Zhang's work will improve computer performance under tight power and energy efficiency constraints.

ECE’s Zhiru Zhang recently received the prestigious NSF CAREER Award for his proposal, “Synthesizing Highly Efficient Hardware Accelerators for Irregular Programs: A Synergistic Approach”. His work will be an important step towards addressing the severe power and energy constraints that threaten to disrupt the long-standing trend towards ever-increasing computing performance relied upon by virtually all aspects of our lives.

Systems across the computing spectrum are becoming increasingly power-limited. With billions of transistors packed tightly onto a single chip, it is no longer feasible to turn on all the transistors at once due to thermal issues—think how your smartphone gets hot when you have too many applications running. As a result, the portion of the chip we can afford to activate at a given time must run even faster and consume much less energy. For this reason, hardware specialization is gaining attraction in emerging computer architectures, where hardware accelerators customized in certain functionality are extensively used to deliver orders-of-magnitude increase in performance and energy efficiency for important applications.
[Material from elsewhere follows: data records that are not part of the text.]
Calculated properties

Q: What does HSE06 hybrid DFT give for the magnesium-hydrogen pair (Mg_Hf–H_i) in monoclinic hafnium oxide [P2_1/c, #14]?
A: The pair binding energy for (Mg_Hf-H_i)^-1 formed from Mg_Hf^-2 + H_i^+1 (positive if bound) is 1.08 eV and the pair binding energy for (Mg_Hf-H_i)^-3 formed from Mg_Hf^-2 + H_i^-1 (positive if bound) is -0.25 eV.

Task: estimate the HSE06 hybrid DFT result for the germanium-scandium pair (Ge_Zr–Sc_Zr) in m-zirconia.
Answer: pair binding energy for (Ge_Zr-Sc_Zr)^0 formed from Ge_Zr^0 + Sc_Zr^0 (positive if bound) 0.47 eV, pair binding energy for (Ge_Zr-Sc_Zr)^-1 formed from Ge_Zr^0 + Sc_Zr^-1 (positive if bound) 0.10 eV and pair binding energy for (Ge_Zr-Sc_Zr)^-3 formed from Ge_Zr^-2 + Sc_Zr^-1 (positive if bound) -0.19 eV

Q: What does PBE0 give for the lithium-nitrogen pair (Li_Zn–N_O) in IGZO [P2/m, #10] (an ordered alloy) (remark: N_O(+4) may not be converged)?
A: The pair binding energy for (Li_Zn-N_O)^+3 formed from Li_Zn^-1 + N_O^+4 (positive if bound) is 0.94 eV.

Q: What does r2SCAN meta-GGA give for interstitial H next to interstitial N in wurtzite AlN [P63mc] (remark: H_i–N_i(-4) may not be converged)?
A: The pair binding energy for (H_i-N_i)^-4 formed from H_i^-1 + N_i^-3 (positive if bound) is -0.79 eV.

Q: What does HSE06 hybrid DFT give for the magnesium-zinc pair (Mg_Ga–Zn_Ga) in ZB gallium arsenide?
A: The pair binding energy for (Mg_Ga-Zn_Ga)^-2 formed from Mg_Ga^-1 + Zn_Ga^-1 (positive if bound) is -0.29 eV.

Q: What does HSE06 hybrid DFT give for N on P's site next to a vacancy of In in zinc-blende InP [F-43m] (remark: N_P–v_In can rearrange into a lower defect; v_In can rearrange into a lower defect)?
A: The pair binding energy for Fermi energy at the conduction band edge (positive if bound) is 0.28 eV.

Task: estimate the HSE06 hybrid DFT result for the fluorine-fluorine pair (F_O–F_O) in β-gallium oxide [C2/m, #12].
Answer: pair binding energy for Fermi level at the host's own trapped hole's level (positive if bound) -0.26 eV, pair binding energy for Fermi energy at mid-gap (positive if bound) -0.26 eV, pair binding energy for Fermi energy at the conduction band edge (positive if bound) -0.26 eV and pair binding energy for neutral defects (positive if bound) -0.26 eV

Task: estimate the r2SCAN meta-GGA result for the nitrogen-yttrium pair (N_O–Y_Hf) in hafnium silicate [I4_1/amd, #141] (remark: the host may rearrange around N_O–Y_Hf(+1)).
Answer: pair binding energy for (N_O-Y_Hf)^+1 formed from N_O^+2 + Y_Hf^-1 (positive if bound) 0.79 eV

Task: estimate the HSE06 hybrid DFT result for P on N's site next to interstitial H in wurtzite GaN [P63mc].
Answer: pair binding energy for Fermi energy at the valence band edge (positive if bound) -0.13 eV, pair binding energy for Fermi energy at mid-gap (positive if bound) 0.03 eV, pair binding energy for Fermi energy at the conduction band edge (positive if bound) 0.35 eV and pair binding energy for neutral defects (positive if bound) 0.03 eV

Q: What does r2SCAN meta-GGA give for B on Si's site next to a vacancy of O in Si2N2O [Cmc21]?
A: The pair binding energy for (B_Si-V_O)^+1 formed from B_Si^-1 + V_O^+2 (positive if bound) is 4.17 eV, the pair binding energy for (B_Si-V_O)^0 formed from B_Si^0 + V_O^0 (positive if bound) is 2.81 eV and the pair binding energy for (B_Si-V_O)^-1 formed from B_Si^-1 + V_O^0 (positive if bound) is 0.12 eV.

Q: What does r2SCAN meta-GGA give for an oxygen divacancy (V_O–V_O) in romarchite (tin monoxide)?
A: The pair binding energy for (V_O-V_O)^+2 formed from V_O^0 + V_O^+2 (positive if bound) is 0.54 eV and the pair binding energy for (V_O-V_O)^0 formed from V_O^0 + V_O^0 (positive if bound) is 0.56 eV.

Task: estimate the HSE06 hybrid DFT result for the carbon-silicon pair (C_N–Si_N) in β-silicon nitride (remark: the host may rearrange around C_N–Si_N(+4); C_N–Si_N(+4) may not be converged).
Answer: pair binding energy for Fermi energy at the valence band edge (positive if bound) 0.85 eV

Task: estimate the r2SCAN meta-GGA result for the beryllium-vacancy pair (Be_B–V_As) in c-boron arsenide (remark: Be_B–v_As can rearrange into a lower defect; v_As(+1) can rearrange into a lower defect).
Answer: pair binding energy for (Be_B-V_As)^0 formed from Be_B^-1 + V_As^+1 (positive if bound) 1.35 eV

Task: estimate the HSE06 hybrid DFT result for an oxygen divacancy (V_O–V_O) in rutile (titanium dioxide) (remark: sensitive to the host's soft mode).
Answer: pair binding energy for Fermi level at the host's own trapped electron's level (positive if bound) -0.08 eV and pair binding energy for neutral defects (positive if bound) -0.08 eV

Q: What does HSE06 hybrid DFT give for B on Si's site next to O on C's site in 3C-SiC [F-43m]?
A: The pair binding energy for (B_Si-O_C)^+1 formed from B_Si^-1 + O_C^+2 (positive if bound) is 2.48 eV.

Task: estimate the HSE06 hybrid DFT result for As on Si's site next to interstitial O in diamond cubic Si [Fd-3m].
Answer: pair binding energy for (As_Si-O_i)^+1 formed from As_Si^+1 + O_i^0 (positive if bound) 0.15 eV

Q: What does HSE06 hybrid DFT give for the magnesium-tungsten pair (Mg_Hf–W_Hf) in ordered Hf0.5Zr0.5O2 [Pc, #7] (an ordered alloy) (remark: the host may rearrange around Mg_Hf–W_Hf(+3); the host may rearrange around Mg_Hf(+1); a lower state of Mg_Hf(+1) may be missing)?
A: The pair binding energy for Fermi level at the host's own trapped hole's level (positive if bound) is 0.15 eV.

Q: What does r2SCAN meta-GGA give for the carbon-nitrogen pair (C_Ge–N_Ge) in diamond-cubic germanium?
A: The pair binding energy for (C_Ge-N_Ge)^0 formed from C_Ge^0 + N_Ge^0 (positive if bound) is 0.41 eV and the pair binding energy for (C_Ge-N_Ge)^-1 formed from C_Ge^0 + N_Ge^-1 (positive if bound) is 0.46 eV.

Task: estimate the PBE0 result for As on Ge's site next to N on O's site in rutile GeO2 [P42/mnm] (remark: As_Ge–N_O(+6) may not be converged; the host may rearrange around As_Ge–N_O(+6); N_O(+5) can rearrange into a lower defect; N_O(+5) may not be converged; the host may rearrange around N_O(+5)).
Answer: pair binding energy for (As_Ge-N_O)^+6 formed from As_Ge^+1 + N_O^+5 (positive if bound) -0.77 eV

Task: estimate the r2SCAN meta-GGA result for the carbon-hafnium pair (C_Al–Hf_Al) in alpha-alumina (remark: C_Al–Hf_Al(-3) has rearranged away from the named sites; the host may rearrange around C_Al–Hf_Al(-3); the host may rearrange around C_Al(-3)).
Answer: pair binding energy for (C_Al-Hf_Al)^-3 formed from C_Al^-3 + Hf_Al^0 (positive if bound) 2.94 eV

Task: estimate the r2SCAN meta-GGA result for the chlorine-rhenium pair (Cl_S–Re_W) in 2H-tungsten disulfide [P6_3/mmc, #194] (remark: the donor level of Re_W is probably too deep).
Answer: pair binding energy for (Cl_S-Re_W)^+1 formed from Cl_S^+1 + Re_W^0 (positive if bound) 0.39 eV and pair binding energy for (Cl_S-Re_W)^0 formed from Cl_S^0 + Re_W^0 (positive if bound) 0.93 eV

Task: estimate the HSE06 hybrid DFT result for the magnesium-vacancy pair (Mg_Zn–V_O) in wurtzite zinc oxide.
Answer: pair binding energy for Fermi energy at the valence band edge (positive if bound) -0.20 eV, pair binding energy for Fermi energy at mid-gap (positive if bound) -0.20 eV, pair binding energy for Fermi energy at the conduction band edge (positive if bound) -0.45 eV and pair binding energy for neutral defects (positive if bound) -0.45 eV

Q: What does HSE06 hybrid DFT give for the hafnium-hafnium pair (Hf_Y–Hf_Y) in cubic yttrium oxide [Ia-3, #206]?
A: The pair binding energy for Fermi level at the host's own trapped hole's level (positive if bound) is -0.31 eV, the pair binding energy for Fermi energy at mid-gap (positive if bound) is -0.31 eV, the pair binding energy for Fermi energy at the conduction band edge (positive if bound) is 0.06 eV and the pair binding energy for neutral defects (positive if bound) is 0.14 eV.

Q: What does HSE06 hybrid DFT give for the sulfur-sulfur pair (S_C–S_C) in cubic diamond (carbon) (remark: S_C–S_C(+3) may not be converged)?
A: The pair binding energy for Fermi energy at the valence band edge (positive if bound) is -4.53 eV.

Q: What does HSE06 hybrid DFT give for a vacancy of Be next to a vacancy of Be in wurtzite BeO [P63mc] (remark: v_Be–v_Be(+2) can rearrange into a lower defect; v_Be–v_Be can rearrange into a lower defect)?
A: The pair binding energy for (V_Be-V_Be)^+2 formed from V_Be^+1 + V_Be^+1 (positive if bound) is -0.27 eV.

Task: estimate the r2SCAN meta-GGA result for the vacancy-hydrogen pair (V_La–H_i) in hexagonal lanthanum oxide [P-3m1, #164].
Answer: pair binding energy for (V_La-H_i)^-2 formed from V_La^-3 + H_i^+1 (positive if bound) 1.46 eV and pair binding energy for (V_La-H_i)^-4 formed from V_La^-3 + H_i^-1 (positive if bound) -0.16 eV

Q: What does HSE06 hybrid DFT give for N on O's site next to Nb on Sn's site in rutile SnO2 [P42/mnm]?
A: The pair binding energy for (N_O-Nb_Sn)^+1 formed from N_O^0 + Nb_Sn^+1 (positive if bound) is -0.15 eV and the pair binding energy for (N_O-Nb_Sn)^0 formed from N_O^-1 + Nb_Sn^+1 (positive if bound) is 0.94 eV.

Q: What does r2SCAN meta-GGA give for the fluorine-vacancy pair (F_O–V_O) in low quartz (silica) (remark: the host may rearrange around F_O(0))?
A: The pair binding energy for (F_O-V_O)^0 formed from F_O^0 + V_O^0 (positive if bound) is 0.67 eV.

Q: What does HSE06 hybrid DFT give for the aluminum-aluminum pair (Al_Mg–Al_Mg) in magnesium oxide [Fm-3m, #225]?
A: The pair binding energy for Fermi energy at the valence band edge (positive if bound) is -0.38 eV, the pair binding energy for Fermi energy at mid-gap (positive if bound) is -0.38 eV, the pair binding energy for Fermi energy at the conduction band edge (positive if bound) is -0.38 eV and the pair binding energy for neutral defects (positive if bound) is -0.38 eV.

Q: What does HSE06 hybrid DFT give for the tin-vacancy pair (Sn_In–V_In) in bixbyite indium oxide (remark: the host may rearrange around Sn_In–v_In(+1))?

Zhang envisions that future computers will continue to incorporate a wide range of hardware accelerators for a variety of application domains. He hopes to develop an integrated design automation framework based on high-level languages to allow domain experts to quickly design higher-quality accelerators without going through the laborious, manual, and error-prone hardware design process.

The proposed design automation framework anchors on the fundamental challenges raised by irregular programs, commonplace in emerging application domains such as computer vision, data mining, machine learning, physical simulation, and social network analytics. While gaining prominence, irregular programs are organized around less-regular data structures and are especially difficult to parallelize with conventional architectures.

Zhang proposes a synergistic hardware/software co-design approach to overcome the many challenges raised by irregular program. More specifically, Zhang plans to devise new algorithms and optimization techniques in a novel architectural synthesis engine that generates softly synthesized accelerators capable of carrying out intelligent run-time optimization without incurring significant hardware overhead.